Gulf States Abrasive Manufacturing, Inc. v. Oertel

489 S.W.2d 184 (1972)

GULF STATES ABRASIVE MANUFACTURING, INC., et al., Appellant,
v.
John W. OERTEL, Appellee.

No. 15887.

Court of Civil Appeals of Texas, Houston (1st Dist.).

November 24, 1972. Rehearing Denied December 21, 1972.

*185 Homer T. Bouldin, Wolfe & Stluka, Dan R. Wolfe, Fred F. Abbey, Houston, for appellant.

Joe W. Steelman, Houston, for appellee.

PEDEN, Justice.

Appellee John Oertel filed this suit against Gulf States Abrasive Manufacturing, Inc. and others, alleging that by cancelling his 25,000 shares of stock in the company, the defendants had converted them and breached the company's contract with him, despite his having performed his duties under the contract, namely, to help set up the company and to get it into production.

The company alleged that Oertel's certificate for 25,000 shares of company stock was void from the outset because the consideration for its issuance was a promissory note executed by Oertel in favor of Gulf States, contrary to Article 2.16 of the Texas Business Corporation Act, V.A.T.S., and Article 12, § 6 of the Texas Constitution, Vernon's Ann.St. Further, that the certificate issued to Oertel should be cancelled because of a failure, or partial failure, of consideration on his part. That he had paid only $3,400 of an agreed price of $25,000. That the certificate had been issued prematurely, and was to have been paid for out of future bonuses, if any; that Oertel ratified and confirmed this understanding as to bonuses, has accepted benefits of it, and is estopped to deny its existence.

That on discovery of the issuance of the certificate in error, after Oertel had voluntarily left his employment with the company, it had cancelled the stock and offered to cancel his $25,000 note.

That under Article XIII of the company by-laws, adopted by vote of Oertel and the other directors, the value of any stock issued to an employee who leaves the company is limited to one dollar per share. We will later discuss other pleadings filed in this case.

*186 In response to Special Issue No. 1 the jury found that the 25,000 shares in question had been issued to Oertel in exchange for his work and expertise, contributed prior to issuance of the stock on September 28, 1965, in organizing the company and getting its product on the market. The jury did not find that Oertel was to supply any of the consideration for the 25,000 shares by rendering services after the issuance of the certificate to him. In view of its affirmative answer to the first issue, the jury was not required to answer the other issues submitted to it.

The appellant's first point of error is that the trial court erred in granting judgment for Oertel because he is barred by judicial estoppel since he alleged under oath in a federal tax court that he had received no compensation in 1965 in the form of capital stock in Gulf States Abrasive Manufacturing, Inc. for certain of his services, that the 25,000 shares of stock were not received by him in 1965, and alternatively, if such stock was received by him in 1965 it was not compensation or income. That he pleaded in the alternative that the stock had no ascertainable value when received (if it was in 1965) or since then, or only nominal value. That such pleadings are in direct conflict with Oertel's pleadings, testimony and other evidence as to whether the stock was compensation and income and as to its value.

Action item A
Using the court opinion in Gulf States Abrasive Manufacturing, Inc. v. Oertel, explain in one to three sentences why the jury did not have to answer the other issues submitted to it.
Action item B
According to the court opinion, to what amount per share did Article XIII of the company by-laws limit the value of stock issued to an employee who leaves the company?

Supplied data
O 8.833 7.22 7.778
O 3.1 10.634 7.755
Zn 2.119 8.693 7.868
In 9.396 9.254 7.933
Zn 11.77 6.925 8.044
O 0.25 8.657 8.004
O 5.992 10.98 8.016
O 10.012 4.641 8.062
Zn 7.056 6.803 8.123
Ga 8.777 0.816 8.21
O 2.792 4.942 8.179
O 12.002 1.88 8.411
In 4.27 6.42 8.556
O 4.357 2.646 8.745
O 5.632 8.117 8.749
In 11.893 12.589 8.664
O 0.166 5.723 8.762
O 1.182 0.047 8.941
O 7.132 3.658 8.866
O 7.274 0.294 9.07
Ga 8.939 3.714 9.193
O 10.849 8.037 9.274
O 11.057 10.731 9.345
Zn 2.322 11.476 9.372
O 9.447 1.977 9.476
O 2.742 7.698 9.48
Ga 6.142 11.828 9.621
In 6.005 1.888 9.679
Ga 3.246 3.85 9.664
O 1.711 2.688 9.756
O 8.482 9.361 9.811
In 12.466 9.276 10.028
O 7.481 6.661 10.116
Zn 9.348 7.212 10.221
O 4.679 5.074 10.293
In 1.272 6.444 10.317
O 5.028 0.158 10.428
Zn 11.201 2.169 10.363
O 1.466 10.114 10.5
Ga 9.766 10.376 10.628
In 6.499 8.524 10.676
O 12.041 0.378 10.776
In 1.215 0.893 10.918
In 6.763 4.878 10.912
O 8.896 4.195 11.005
O 6.076 10.602 10.959
O 11.76 3.899 11.094
Zn 3.201 8.859 11.053
O 2.245 4.868 11.229
Zn 0.688 3.697 11.29
O 6.568 2.776 11.446
O 0.196 7.785 11.365
O 2.6 12.33 11.407
O 4.716 7.739 11.513
O 9.089 11.79 11.531
O 10.181 6.542 11.846
O 10.884 9.585 11.905
Zn 10.571 0.011 12.03
Zn 8.354 2.363 12.035
Ga 10.402 4.739 11.988
O 10.12 1.825 12.3
Ga 1.6 10.929 12.331
In 4.074 6.016 12.408
In 4.485 12.413 12.413
O 7.511 8.783 12.498
O 1.223 2.233 12.596
O 3.267 9.997 12.639
In 7.514 10.847 12.589
In 11.623 7.642 12.8

A periodic cell (Ga24HIn24O95Zn24, charge +1), relaxed in HSE06:
168
Lattice="12.9061 0 0 0 12.9061 0 0 0 12.9061" pbc="T T T"
O 7.04 5.54 0.015
Zn 2.928 3.059 0.222
Zn 5.701 2.828 0.3
O 4.387 4.237 0.322
O 4.253 1.507 0.42
O 2.422 6.961 0.53
O 6.319 12.198 0.463
H 12.388 11.899 0.588
Zn 6.923 7.369 0.682
Ga 10.685 10.317 0.709
O 11.427 12.038 0.754
O 10.058 4.205 0.851
O 7.494 2.602 1.055
O 12.18 6.014 1.053
Zn 10.476 2.292 1.24
O 8.961 10.476 1.263
O 5.04 7.233 1.386
In 3.315 8.66 1.425
In 8.028 4.545 1.503
O 11.684 9.024 1.485
Zn 0.871 2.096 1.67
O 1.855 3.947 1.819
In 1.163 5.897 1.766
O 3.956 12.065 1.79
O 9.644 0.815 2.231
O 1.734 9.829 2.177
Ga 4.239 1.072 2.263
O 8.185 7.54 2.309
Zn 5.866 11.725 2.323
Zn 7.746 1.169 2.425
Zn 10.973 5.234 2.375
Ga 8.266 9.371 2.538
In 2.002 11.836 2.518
O 2.288 1.079 2.618
O 12.063 1.951 2.559
O 6.534 9.991 2.85
Ga 11.238 0.182 2.87
O 5.941 0.626 3.038
O 4.42 2.833 3.018
Ga 5.157 6.385 3.001
O 12.785 12.059 3.039
O 6.588 5.125 3.08
In 0.103 9.013 3.107
Ga 2.981 3.896 3.321
O 9.205 4.912 3.303
O 1.17 7.162 3.417
O 3.867 8.514 3.546
O 12.339 4.874 3.731
O 3.658 5.596 3.738
Ga 7.861 6.451 3.849
Zn 6.005 3.397 3.908
O 11.577 7.68 3.951
O 9.379 9.849 3.964
O 7.772 2.413 4.061
Ga 5.531 9.074 4.092
O 6.178 7.354 4.273
In 12.675 3.032 4.623
O 1.895 3.225 4.581
Zn 2.115 1.296 4.684
Ga 9.061 3.584 4.704
O 2.324 12.133 4.681
O 10.665 12.464 4.679
Ga 12.528 6.343 4.835
In 2.753 7.222 4.821
Ga 10.183 8.409 4.821
O 7.677 12.366 4.938
O 0.337 9.857 4.998
O 8.953 7.135 5.12
Ga 9.224 11.342 5.111
In 0.124 12.035 5.116
Ga 6.962 1.216 5.414
O 10.646 2.878 5.379
O 5.404 10.214 5.545
O 0.223 1.177 5.559
O 5.817 2.802 5.808
O 8.24 4.722 5.883
O 1.159 6.355 5.926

Reply A
The jury answered the first issue in the affirmative, finding that the 25,000 shares had been issued to Oertel in exchange for his work and expertise, contributed before the stock was issued, in organizing the company and getting its product on the market. In view of that answer, it was not required to answer the other issues.

Reply B
One dollar per share.